→ What you should do: Your answer must consist of exactly the lines below, starting with the line with "With r2SCAN+rVV10, we" and going on through the line with "Calculations on Ag5", and nothing else.

→ Records from a data collection:
******
Calculated properties

With LDA, we obtain for Hg1 Se1 Te3 Zn3 [Pmm2, orthorhombic] a GH of 23.33 GPa, a VRH-averaged elastic modulus E of 61.38 GPa, a Hill-averaged Poisson ratio of 0.315, a longitudinal sound speed in the polycrystalline material of 3.640 km/s and a shear sound speed (polycrystalline) of 1.891 km/s.
Calculations on Al1 O4 Ta1 [P2/c, monoclinic] with GGA-PBEsol yield a wavenumber of the lowest-lying optical phonon at the Brillouin zone centre (negative if imaginary) of 119.8 cm⁻¹, a mean electronic dielectric constant ε∞ of 4.616 and a mean long-wavelength refractive index of 2.149.
Calculations on Ag2 Ba1 O2 [I4_1/amd, tetragonal] with B3PW91 yield a calculated bandgap of 3.45 eV.
With GGA-PBEsol, we obtain for Cr1 Ga1 [P2_13, cubic] (remark: not the ground state; doubtful) a wavenumber of the lowest-lying optical phonon at the Brillouin zone centre (negative if imaginary) of 18.53 cm⁻¹.
Calculations on Fe3 Zn1 [R-3m, rhombohedral] with r²SCAN yield a mean atomic volume of 12.1 Å³ per atom.
With GGA-PBEsol, we obtain for W2CSi [Pmc21] a mean atomic volume of 12.5 Å³ per atom.
With HSE, we obtain for Br3 Sb1 Sr3 [Pm-3m, cubic] a calculated bandgap of 2.30 eV.
With LDA, we obtain for cubic GaSb (-1.5% biaxial strain in the (110) plane) a mean atomic volume of 27.2 Å³ per atom.
Calculations on Cl3 O1 W1 [Cmcm, orthorhombic] with r²SCAN (remark: doubtful: it includes the strain energy of another functional's geometry) yield a formation energy per atom of -1.27 eV per atom. When Cl3 O1 W1 (phase not stated) is measured, the formation enthalpy is -694.1 kJ/mol (single crystal).
With GGA-PBEsol, we obtain for rock-salt CaO (-1% biaxial strain in the (111) plane) a calculated bandgap of 3.50 eV. Measurements on unstrained CaO (Fm-3m) find a band gap of 7.03 eV.
With GGA-PBEsol, we obtain for Ba1 Ca1 O8 W2 [I-4, tetragonal] a mean atomic volume of 14.7 Å³ per atom.
With r2SCAN-L, we obtain for AgTi4 [I4/mmm] (+4.5% shear strain between [100] and [001]) a calculated bandgap of 0.00 eV.
With GGA-PBEsol, we obtain for Ba1 Ga2 N4 Si1 [I-42m, tetragonal] a wavenumber of the lowest-lying optical phonon at the Brillouin zone centre (negative if imaginary) of 150.0 cm⁻¹, an orientation-averaged phonon thermal conductivity at 300 K of 7.250 W/(m K), a lattice thermal conductivity κ⊥ (normal to c) at 300 K of 8.074 W/(m K), a c-axis phonon thermal conductivity κph at T = 300 K of 5.600 W/(m K) and a direction-averaged lattice contribution to the thermal conductivity at 300 K with every element isotopically pure of 7.301 W/(m K).
Calculations on Ga1 O6 V3 [R3, rhombohedral] with r²SCAN (remark: without LO-TO splitting) yield a highest Γ-point phonon frequency of 637 cm⁻¹.
With r2SCAN+SOC, we obtain for MnIr [Pmma] (remark: not the ground state; doubtful) a near-Fermi-level density of states (DOS, window half-width ≈ 0.2 eV) of 0.819 states/eV per atom and an average vF of 3.844 10⁵ m/s.
With PET-OMAD-S+D3(BJ) (machine-learned potential), we obtain for Ge1 N2 Zn1 [R-3m, rhombohedral] a mean atomic volume of 9.3 Å³ per atom. Experiment gives Ge1 N2 Zn1 (Pna21) a volume of 11.40 Å³/atom (diffraction).
Calculations on ZnSnP2 [P-4m2] (+1% biaxial strain in the (001) plane) with HSEsol yield a calculated lowest direct bandgap of 1.244 eV. As measured, unstrained ZnSnP2 (chalcopyrite, I-42d) has a band gap of 1.66 eV (at Γ).
With HSE, we obtain for ZrFe4Pd [F-43m] a near-Fermi-level density of states (DOS, window half-width ≈ 0.2 eV) of 0.474 states/eV per atom, a spin polarization around the Fermi energy of -26.54 % and a max. atomic spin moment ms of 3.023 Bohr magnetons.
With PET-OMat-S (machine-learned potential), we obtain for WNi6Sn [P4/mmm] a mean atomic volume of 12.5 Å³ per atom.
With r2SCAN+rVV10, we obtain for C1 Ge1 Pb1 Sn1 [P-4m2, tetragonal] a near-Fermi-level density of states (DOS, window half-width ≈ 0.2 eV) of 0.173 states/eV per atom.
With LDA, we obtain for Si3 Ti2 V1 [Amm2, orthorhombic] (at 12 GPa) a near-Fermi-level density of states (DOS, window half-width ≈ 0.2 eV) of 0.612 states/eV per atom.
With HISS, we obtain for Al3BN2P2 [P-4m2] a calculated bandgap of 1.49 eV.
Calculations on Ag5 In1 [R32, rhombohedral] with LDA yield a formation energy per atom of -0.05 eV per atom.
With GGA-PBEsol, we obtain for C1 Si3 [P-4m2, tetragonal] (+1.6% biaxial strain in the (001) plane, other dimensions held) an average nearest-neighbor distance of 2.075 Å, a minimum first-shell distance around Si of 2.003 Å and a d_max from Si to its first coordination shell of 2.289 Å.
******
→ Final answer:
With r2SCAN+rVV10, we obtain for C1 Ge1 Pb1 Sn1 [P-4m2, tetragonal] a near-Fermi-level density of states (DOS, window half-width ≈ 0.2 eV) of 0.173 states/eV per atom.
With LDA, we obtain for Si3 Ti2 V1 [Amm2, orthorhombic] (at 12 GPa) a near-Fermi-level density of states (DOS, window half-width ≈ 0.2 eV) of 0.612 states/eV per atom.
With HISS, we obtain for Al3BN2P2 [P-4m2] a calculated bandgap of 1.49 eV.
Calculations on Ag5 In1 [R32, rhombohedral] with LDA yield a formation energy per atom of -0.05 eV per atom.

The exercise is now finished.